Strangely and refreshingly, "Mixed Doubles" transcends the inherent limitations of its genre. The pincer-sharp dialogues written by Anurag Kashyap and a handful of believable actors, who seem to understand the inner world of their urbane characters, help to create a sense of lived in reality in this brief film about giggly grief.

Director Rajat Kapoor, who made the quirky "Raghu Romeo", seems to revel in the realm of the goofy. His 'hero' is a working-class bore Sunil, played with acute fidelity by Ranvir Shorey, who wants a bit of the swing-thing in his dry life.

When he suggests wife swapping to his devoted simple and straight-faced wife Malti, played by Konkona Sensharma, she naturally blows her top at her husband's unnatural urges.

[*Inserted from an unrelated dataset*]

Calculated properties

Crystal  Symmetry  Case  Functional  Result
cobalt iridium germanide (CoIrGe<sub>2</sub>)  #4  +0.8% axial strain in the [001] direction  MACE-MPA-0 (machine-learned potential)  average volume per atom 13.9 Å³/atom
NiPt<sub>5</sub>Zn<sub>4</sub> intermetallic  #123  -  rVV10  local orbital moment on the most magnetic species 0.049 μB; ν (Hill average) 0.349; longitudinal acoustic velocity (polycrystalline average) 4.132 km s⁻¹; transverse sound velocity v<sub>t</sub> of the polycrystalline aggregate 1.990 km s⁻¹; elastic Debye temperature θ<sub>D</sub> 271.8 K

Maybe the lady hasn't seen Abbas-Mustan's "Ajnabee" - the only other Indian film about spouse swapping.

The scenes of domestic disharmony are done with remarkable grace. The space between the main door and the washing machine in the apartment is used as a domain of distending domesticity.

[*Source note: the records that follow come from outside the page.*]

Simulation summary

Within r²SCAN, FeMg$_3$Si$_2$O$_8$ (Pmc2$_1$, #26) (ε$_{biax}$ = +1% in the (001) plane) is found to have a magnetic moment per atom of 0.29 μB per atom.
SnCoAu$_2$ (Fm-3m, #225) was studied in LDA, where its magnetic moment per atom equals 0.23 μB per atom.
First-principles data

formula; symmetry; system; functional; remark; result; lab value
GePdPtSi; Pmn2₁, orthorhombic; -; optB86b-vdW; -; density of states within about 0.2 eV of the Fermi level 0.262 states/eV per atom; -
zinc-blende AlAs(110) slab; -; 14.2 Å thick; PW91; -; ionization energy 5.36 eV; AlAs (F-43m): ionisation energy 6 eV
HfOS; P2₁3, cubic; -; CHGNet 0.3.0 (machine-learned potential); -; volume 15.4 Å³/atom; -
sphalerite SeZn(110) slab; -; 18.3 Å thick; PBE; -; "mean distance to the nearest neighbour 2.454 Å; distance between the film's outermost nuclei 16.54 Å; shortest distance between two atoms 2.413 Å"; -
stishovite (O₂Si); P4₂/mnm, tetragonal; (001) surface plane, 16.2 Å thick; HSE06@PBE; -; ionization energy 8.13 eV; O2Si (amorphous): ionisation energy 9.4 eV
ordered Hf₀.₅Ti₀.₅N(110) slab; P4/mmm, tetragonal; 8.8 Å thick; LDA; doubtful: it includes the strain energy of another functional's geometry; surface energy 1.88 J/m2; -
AsClTa; R3m, rhombohedral; sheet, number of layers: 1; PBE+D3(BJ); -; density of states within about 0.2 eV of the Fermi level 0.478 states/eV per atom; -
NbS₈W₃; Pmm2, orthorhombic; neutral vacancy on the S sublattice (V(S)) (site 2 of 4), 24-atom cell, chemical potentials of the pure elements; r2SCAN; doubtful: it includes the strain energy of another functional's geometry; formation energy 2.52 eV; -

Konkona looks so much at home washing her screen-husband's dishes that she reminds one of Tanuja in Basu Bhattacharya's memorable domestic drama "Anubhav".

All the years that divide "Anubhav" from "Mixed Doubles" are washed away as we watch Shorey and Sensharma's sassy shindig. Specially well written and performed are the office-canteen scenes where actor Vinay Pathak does a splendid breakdown act after his wife leaves him. These small-time actors... I tell you! They sometimes take your breath away.

And watch out for Naseeruddin Shah's little cute cameo as Konkona's fey dad. He is rather silly and in keeping with the film's prevalent mood.

The theme of marital boredom is tackled with deft humour. Scenes where Sunil and Malti meet up with spouse-swappers, Vinod (Rajat Kapoor) and Kalpana (Koel Puri), convey a certain edge of hysterical outrageousness while remaining within the boundaries of a bridled narration.

Rafey Mahmood's camera is an ally in the marital alliance. 

The beauty of watching this slight, slender but svelte satire on spousal friction is that it creates an aura of tragic inevitability within its ostensibly flippant view of sexual mores. That a married urban man, no matter how intellectually incapacitated, would actually want his wife to sleep with another man just to create excitement in the marriage is sad enough. That he should spend the swapping night exchanging silly game ideas with his borrowed partner (Koel Puri) is worse.

No one has sex during the swap. That's the punchline. Now can we get back to the normal domestic tenor in the marital scheme?